EXHIBIT 10.7
RECOGNITION, SUBORDINATION, AND NON-DISTURBANCE AGREEMENT
THIS RECOGNITION, SUBORDINATION, AND NON-DISTURBANCE AGREEMENT (this “Agreement”) is entered into as of [•], 2025, by and among U.S. HOME LLC, a Delaware limited liability company (“U.S. Home”), Lennar Homes Holdings, LLC, a Delaware limited liability company (“Lennar Home”), CalAtlantic Group, LLC, a Delaware limited liability company (“CalAtlantic”, and together with U.S. Home and Lennar Home, individually or collectively, as the context may require, “Builder”), MILLROSE PROPERTIES, INC., a Maryland corporation (“Lender”), MILLROSE PROPERTIES HOLDINGS, LLC, a Delaware limited liability company (“TRSCo”), and each of the entities identified on Schedule I (individually or collectively, as the context may require, the “Property LLCs” and together with TRSCo, individually or collectively, as the context may require, “Borrower”).
RECITALS
A. TRSCo owns 100% of the limited liability company interests in each Property LLC.

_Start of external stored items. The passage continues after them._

Computed values

Within HSE06 with spin-orbit coupling, ordered Mg$_{0.5}$Cd$_{0.5}$SiP$_2$ (space group I$\bar{4}$2m) is found to have a computed band gap of 1.4 eV.
Within r²SCAN, Pa$_{15}$SbN$_{16}$ (space group Im$\bar{3}$m) is found to have a computed band gap of 0.0 eV.
Within G0W0 with spin-orbit coupling, cubic BaZrO$_3$ (space group Pm$\bar{3}$m) is found to have a computed band gap of 5.1 eV. In the lab, it shows a band gap of 5.0 eV (perovskite, powder, optical spectroscopy).
hexagonal Bi$_2$Ge$_2$Te$_5$ (space group P$\bar{3}$m1) was studied in HSE06, where its computed band gap equals 1.0 eV.
Within HSE06, Ra5V3O12F (space group P63/m) is found to have a computed band gap of 5.6 eV.
MgTa$_2$N$_4$ (space group Cmcm) was studied in HSE06, where its computed band gap equals 1.3 eV.
Within HSE06, NaCaBN$_2$ (space group I$\bar{4}$m2) is found to have a computed band gap of 3.0 eV.
Rb2Sr(SeO3)2 (space group R-3m) was studied in HSE06, where its computed band gap equals 5.1 eV.
NdAlGe2O7 (space group P21/c) was studied in HSE06 (remark: 4f levels left out), where its computed band gap equals 5.4 eV.
Cs$_2$W(O$_2$)$_4$ (space group P2$_1$/c) was studied in r2SCAN+rVV10, where its computed band gap equals 2.9 eV.
rock-salt CaO (space group Fm$\bar{3}$m) was studied in evGW0, where its computed band gap equals 6.8 eV. Measurements on it find a band gap of 7.0 eV.
Within HSE06, ZnTiN$_2$ (space group P6$_3$/mmc) is found to have a computed band gap of 1.0 eV.
Within G0W0 with spin-orbit coupling, MgCd$_2$Se$_3$ (space group Imm2) is found to have a computed band gap of 2.5 eV.
K$_2$CuNbSe$_4$ (space group Fddd) was studied in r2SCANh, where its computed band gap equals 2.5 eV.
Within HSE06+D3, Li$_2$SrGeS$_4$ (space group I$\bar{4}$2m) is found to have a computed band gap of 3.2 eV. In the lab, it shows a band gap of 3.75 eV (tetragonal).
Within HSE06, Sr$_2$GeO$_4$ (space group P2$_1$/c) is found to have a computed band gap of 5.5 eV.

DFT results

Task: estimate the r²SCAN result for BaSnS3 (space group Cmcm) (remark: doubtful: the cell is unstable against strain in DFT).
Answer: polycrystalline shear modulus in the Voigt-Reuss-Hill approximation 28.65 GPa, Young's modulus E in the Hill approximation 74.01 GPa, Voigt-Reuss-Hill Poisson ratio ν_VRH 0.291, speed of sound (longitudinal, polycrystalline) 4.546 km s⁻¹, isotropic aggregate V_S 2.466 km s⁻¹ and Debye temperature from elastic constants 280.8 K

Q: What does GGA-PBEsol give for triclinic SeTe (space group P1)?
A: The polycrystalline shear modulus in the Voigt-Reuss-Hill approximation is 22.83 GPa, the Young's modulus E in the Hill approximation is 56.41 GPa, the Voigt-Reuss-Hill Poisson ratio ν_VRH is 0.235, the speed of sound (longitudinal, polycrystalline) is 3.249 km s⁻¹, the isotropic aggregate V_S is 1.912 km s⁻¹ and the Debye temperature from elastic constants is 209.1 K.

Task: estimate the GGA-PBEsol result for orthorhombic Al₂NP (space group Pmn2₁).
Answer: polycrystalline shear modulus in the Voigt-Reuss-Hill approximation 51.79 GPa, Young's modulus E in the Hill approximation 135.7 GPa, Voigt-Reuss-Hill Poisson ratio ν_VRH 0.310, empirically estimated Vickers hardness 7.820 GPa, speed of sound (longitudinal, polycrystalline) 8.174 km s⁻¹ and isotropic aggregate V_S 4.286 km s⁻¹

Task: estimate the PET-OMat-S (machine-learned potential) result for orthorhombic Cl₄Na₂Sn (space group Cmmm).
Answer: polycrystalline shear modulus in the Voigt-Reuss-Hill approximation 7.98 GPa, Young's modulus E in the Hill approximation 20.28 GPa, Voigt-Reuss-Hill Poisson ratio ν_VRH 0.271, speed of sound (longitudinal, polycrystalline) 3.142 km s⁻¹, isotropic aggregate V_S 1.761 km s⁻¹ and Debye temperature from elastic constants 191.6 K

Al2SeS (Pmn21), (100) surface, 11.2 Å film; LDA; conduction band minimum below the vacuum level 4.30 eV
Ga3P2As (P3m1), (11-20) face, film thickness 7.9 Å; HSE06@PBE; conduction band minimum below the vacuum level 3.79 eV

{"compound": "Co", "space_group": "Fm-3m", "method": "GGA-PBE", "elastic modulus C12 [GPa]": 172.2, "elastic modulus C44 [GPa]": 144.3, "largest on-site spin moment [Bohr magnetons]": 1.670, "ν (Hill average)": 0.294, "isotropic aggregate VP [km/s]": 6.202, "transverse acoustic velocity vT in polycrystalline form [km/s]": 3.347, "observed": "C12 = 160 GPa (298 K), C44 = 92 GPa (298 K), Poisson's ratio = 0.337 (β (fcc), 298 K); Co (P63/mmc): longitudinal speed of sound = 5.73 km/s (298 K), transverse speed of sound = 3000 m/s; Co (cubic close-packed (fcc), nanocrystalline, Fm-3m): ordered moment = 1.8 μB (film, 21.6 nm, for Co, 300 K, SQUID magnetometry)"}
{"compound": "bcc Fe", "space_group": "Im-3m", "system": "b.c.c. input cell", "method": "GGA-PBE", "elastic modulus C12 [GPa]": 145.4, "elastic modulus C44 [GPa]": 98.62, "largest on-site spin moment [Bohr magnetons]": 2.165, "observed": "C12 = 140 GPa (α, 298 K), C44 = 116 GPa (bcc, 250 K), ordered moment = 2.2 μB (for Fe, neutron scattering)"}
{"compound": "Ni", "method": "GGA-PBEsol", "elastic modulus C12 [GPa]": 185.3, "elastic modulus C44 [GPa]": 152.0, "largest on-site spin moment [Bohr magnetons]": 0.709, "ν (Hill average)": 0.294, "isotropic aggregate VP [km/s]": 6.366, "transverse acoustic velocity vT in polycrystalline form [km/s]": 3.441, "observed": "C12 = 154.9 GPa (fcc, 298 K), C44 = 124.7 GPa (fcc), ordered moment = 0.6 μB (fcc, for Ni, 0 K, neutron diffraction), Poisson's ratio = 0.31 (fcc), longitudinal speed of sound = 5.63 km/s (polycrystal, 293 K), transverse speed of sound = 3 km/s (isotropic)"}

First-principles data

Calculations on a neutral nickel vacancy defect in MgScNi4 (space group F-43m) (periodic cell with 24 atoms) with r2SCAN yield an avg. 1NN radial relaxation around the defect (+ outward, − inward) of -0.009 Å and a maximum change in position of a host atom of 0.019 Å.
Calculations on an arsenic-on-oxygen substitution in pyrite-type tin(IV) oxide (space group Pa-3) (1-in-16 replacement) with MACE-MPA-0 (machine-learned potential) yield a substitutional energy of 6.49 eV.
With r2SCAN, we obtain for FePdNi3 (space group P-1) a formation energy per atom of -0.05 eV atom⁻¹.
Calculations on SnGeTe2 (space group Pmc2_1) with r2SCAN+rVV10 yield a formation energy per atom of -0.13 eV atom⁻¹.
Calculations on Nb4MoSSe9 (space group R3m) with r2SCAN+D3(BJ) (remark: doubtful) yield a formation energy per atom of -0.97 eV atom⁻¹.
With r2SCAN, we obtain for CaPdAl2Ge (space group Fmm2) a lattice parameter a of 5.750 Å, a unit cell dimension b of 5.757 Å, a lattice parameter c of 11.46 Å, a volumetric mass density of 4.782 g/cm3, a mean distance to the closest neighbouring atom of 2.634 Å and a mean interatomic distance between germanium and its 5 nearest neighbouring atoms of 2.638 Å.
With HSEsol+SOC, we obtain for the (110) surface plane of LaYPdCu (space group F-43m) (7.5 Å thick film) (remark: doubtful) an average DOS within approximately ±0.2 eV of the Fermi level of 0.618 states/eV per atom.
Calculations on the (100) surface of MoNiSi (space group Pnma) (11.9 Å film) with r2SCAN+rVV10 yield an average DOS within approximately ±0.2 eV of the Fermi level of 0.616 states/eV per atom.
With PBEsol, we obtain for the (001) surface plane of SrMnZrN3 (space group P2_1/m) (14.6 Å thick film) an electron work function of 2.81 eV.
Calculations on Sc2Pt4SiGe (space group Amm2) with rSCAN yield an average DOS within approximately ±0.4 eV of the Fermi level of 0.285 states/eV per atom.
Calculations on FrRb3Se2 (space group P-4m2) with r2SCAN yield a lattice parameter a of 5.804 Å and a lattice parameter c of 8.207 Å.
With HSE06, we obtain for CsRbGd2Se4 (space group P2/m) a magnetic moment of 1.75 μB per atom.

First-principles data

Al4TeSe2S, 2D sheet, uniaxial strain of +4% in the sheet plane, transverse to the shortest primitive vector / DFT-PBEsol (remark: without LO-TO splitting) / highest zone-center phonon frequency: 449 cm⁻¹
r2SCAN+rVV10 predicts that RbCaGeBr5 (C2/c) has an electron effective mass m* of 1.40 m_e.
r2SCAN+U predicts that PtCu4O5 (P2/m, #10) has a Cu–O nearest-neighbor distance of 1.94 angstrom and a Pt–O nearest-neighbor distance of 2.02 angstrom.
r2SCAN+rVV10 gives C10H6Cl4GaNSe2 (P-1, #2) an electron effective mass m* of 5.10 m_e.
r2SCAN gives NiCr3As4 (P2/m, #10) a maximum ρλ over the transport axes of 29.7 ×10⁻¹⁶ Ω m² and a transport spin polarisation of 26 %.
r2SCAN gives ZnAg3Mg (C2/c, #15) a maximum ρλ over the transport axes of 13.1 ×10⁻¹⁶ Ω m².
r2SCAN predicts that BiIn5Ca6 (Cmmm, #65) has a V/N of 29 Å3/atom.
r2SCAN+rVV10 predicts that SnCa3I8 (R-3m, #166) has an effective hole mass parallel to the ab plane of 1.4 m_e.
r2SCAN gives Sn2BaF6 (C2/c, #15) a C46 of 3.1 GPa.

B. Builder is a party to that certain Master Option Agreement (the “Option Agreement”) and Master Construction Agreement (the “Construction Agreement” and together with the Option Agreement, the “Transaction Documents”), each dated [•], by and among Builder and the Property LLCs.
C. The Transaction Documents govern certain rights and obligations of Builder and the Property LLCs with respect to certain real property more particularly described in the Transaction Documents (individually or collectively, as the context may require, the “Property”).
D. As security for the obligation of Borrower to pay Lender (the “Indebtedness”) pursuant to that certain Promissory Note of even date herewith made by Borrower in favor of Lender (the “Note”), Borrower has granted to Lender one or more mortgages or deeds of trust constituting a lien on the Property (collectively, the “Mortgages”). In connection with the Indebtedness, Lender has required that Builder subordinate its rights with respect to the Transaction Documents to the Mortgages.
E. In addition to the Mortgage, TRSCo has entered into that certain Pledge and Security Agreement dated [•] by and between TRSCo and Lender with respect to the “Pledged Collateral” (as defined in the Pledge and Security Agreement) (the “Pledged Collateral”) (the “Pledge”, and together with the Note and the Mortgages, collectively, the “Loan Documents”).
F. Builder is willing to consent to such subordination upon and subject to the terms and conditions set forth in this Agreement.
AGREEMENT
NOW, THEREFORE, in consideration of the foregoing recitals and for other good and valuable consideration, the receipt and sufficiency of which are hereby acknowledged, the parties agree as follows:
1. Recitals. The recitals set forth above are true and correct and are hereby incorporated in their entirety into this Agreement.